Prior to their most recent duties, both Hart and Lesko both held positions managing the construction of BIW’s Zumwalt-class ships.

Hart's previous posts, according to his LinkedIn profile, include serving onsite at BIW from 2013 to 2017 as a Navy program managers representative, supervising construction of the Zumwalt destroyers in Bath.

Lesko held multiple roles at BIW, including program manager for those warships, before he was promoted to president in November 2016. In 2008, he signed BIW's initial $1.4 billion contract to build USS Zumwalt, the first of the three guided-missile "stealth" ships in the class.

At roughly $4.2 billion apiece, the 600-foot Zumwalt destroyers are more than twice the cost of the Navy’s slightly smaller Arleigh Burke-class destroyers, which have been the staple of BIW’s shipbuilding since the 1980s.
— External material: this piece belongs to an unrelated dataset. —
"landing_from_above": ["Ca -0.94 -1.37 3.39", "Ga -1.68 0.70 1.10", "Ga -1.76 1.07 -1.34", "Se 0.08 0.17 -2.70", "Se -1.81 2.99 2.26", "Se -1.90 3.29 -2.40", "Ga 0.38 -0.90 0.85", "Ga 0.07 -1.90 -1.32", "Se 1.54 -2.89 2.28", "Se 1.86 -3.20 -2.38", "Ga 2.01 0.93 0.89", "Ga 2.03 1.24 -1.52", "Se 3.83 0.06 2.30", "Se 3.90 -0.03 -2.54", "Se 1.82 3.01 2.24", "Se 1.92 3.43 -2.63", "Ga 3.66 -2.11 1.22", "Ga 3.73 -2.12 -1.24", "Se -3.65 -0.12 2.46", "Se -3.72 -0.08 -2.32", "Ga -1.95 -5.52 1.37", "Ga -3.85 -2.34 1.38", "Ga -3.73 -2.20 -1.07", "Se -2.33 -3.60 2.80", "Se -1.83 -3.21 -2.22"], "landing_from_below": ["Ca -1.97 -1.21 -4.02", "Ga -1.59 1.28 1.15", "Ga -1.99 1.22 -1.28", "Se -0.10 0.00 -2.50", "Se -1.94 3.37 2.39", "Se -1.89 3.35 -2.55", "Ga 0.36 -1.81 1.34", "Ga 0.09 -2.17 -1.13", "Se 1.98 -3.29 2.44", "Se 1.92 -3.23 -2.44", "Ga 0.83 0.69 1.23", "Ga 1.80 1.05 -1.00", "Se 3.74 -0.03 2.39", "Se 3.68 0.01 -2.23", "Se 1.75 3.02 2.31", "Se 1.84 3.17 -2.29", "Ga 3.84 -2.14 1.30", "Ga 3.77 -2.20 -1.14", "Se -3.52 0.09 2.27", "Se -3.89 -0.02 -2.49", "Ga -1.83 -5.37 1.27", "Ga -3.61 -2.09 1.23", "Ga -3.81 -2.18 -1.19", "Se -1.68 -3.12 2.27", "Se -1.89 -3.34 -2.31"], "top_of_the_path": ["Ca -1.46 -1.32 -0.19", "Ga -1.37 1.26 1.16", "Ga -1.77 1.31 -1.36", "Se -0.06 -0.02 -2.46", "Se -1.84 3.29 2.39", "Se -1.89 3.39 -2.55", "Ga 0.05 -1.61 3.27", "Ga 1.24 -2.11 -0.37", "Se 1.94 -3.37 2.40", "Se 1.94 -3.33 -2.43", "Ga 1.44 1.05 1.11", "Ga 1.75 1.09 -1.33", "Se 3.48 0.02 2.27", "Se 3.71 -0.01 -2.41", "Se 1.80 3.23 2.32", "Se 1.85 3.28 -2.45", "Ga 3.68 -2.16 1.21", "Ga 3.82 -2.19 -1.31", "Se -3.51 0.00 2.12", "Se -3.71 -0.03 -2.29", "Ga -1.87 -5.50 1.15", "Ga -3.92 -2.25 1.18", "Ga -3.93 -2.34 -1.32", "Se -1.83 -3.21 2.06", "Se -1.90 -3.26 -2.26"]}, "run_times": ["relaxation with r²SCAN+rVV10 in our DFT code (4 atoms): 10 s on 8 vCPUs (AMD EPYC).", "starting structures, relaxed by the learned potential PET-MAD-S 1.6 (63 atoms): 33 s on 4 vCPUs (AMD EPYC).", "r²SCAN+rVV10 relaxations in our DFT code, with searches for lower electronic states, 32 runs (63 to 64 atoms): 45 to 708 s each on 16 vCPUs (AMD EPYC, AMD EPYC 9755, Intel Xeon).", "a search for resting places and paths, by the learned potential PET-MAD-S 1.6 (64 atoms): 1,290 s on 8 vCPUs (AMD EPYC).", "r²SCAN+rVV10 climbing elastic band in our DFT code, with a search for lower electronic states at its top, 8 runs (64 atoms): 268 to 934 s each on 16 vCPUs (AMD EPYC, AMD EPYC 9755, Intel Xeon).", "single points in our DFT code, with searches for lower electronic states, by r²SCAN+rVV10, rev-vdW-DF2, RPBE, 5 runs (1 to 64 atoms): 50 to 441 s each on 16 vCPUs (AMD EPYC, AMD EPYC 9755, Intel Xeon).", "HSE06+rVV10 single point in our DFT code, started from r²SCAN+rVV10's, with searches for lower electronic states, 4 runs (1 to 64 atoms): 21 to 25 s each on one H100.", "single points in our DFT code, with searches for lower electronic states, by r²SCAN+rVV10 (63 atoms): 208 s on 16 vCPUs (AMD EPYC).", "HSE06+rVV10 single point in our DFT code, started from r²SCAN+rVV10's, with searches for lower electronic states (63 atoms): 31 s on one H200.", "r²SCAN+rVV10 relaxation of the solid metal in our DFT code (1 atoms): 23 s on 8 vCPUs (AMD EPYC)."]}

In 2018, Mainebiz cited reports that the Zumwalt program had been plagued by cost overruns and production delays that had driven its overall cost, including research and development, to $24 billion.

A spokesman for BIW, David Hench, declined to comment on the GAO report.

Bath Iron Works is owned by Reston, Va.-based General Dynamics (NYSE: GD), one of the largest defense contractors in the world. In 2021, the company reported $38.5 billion in revenue.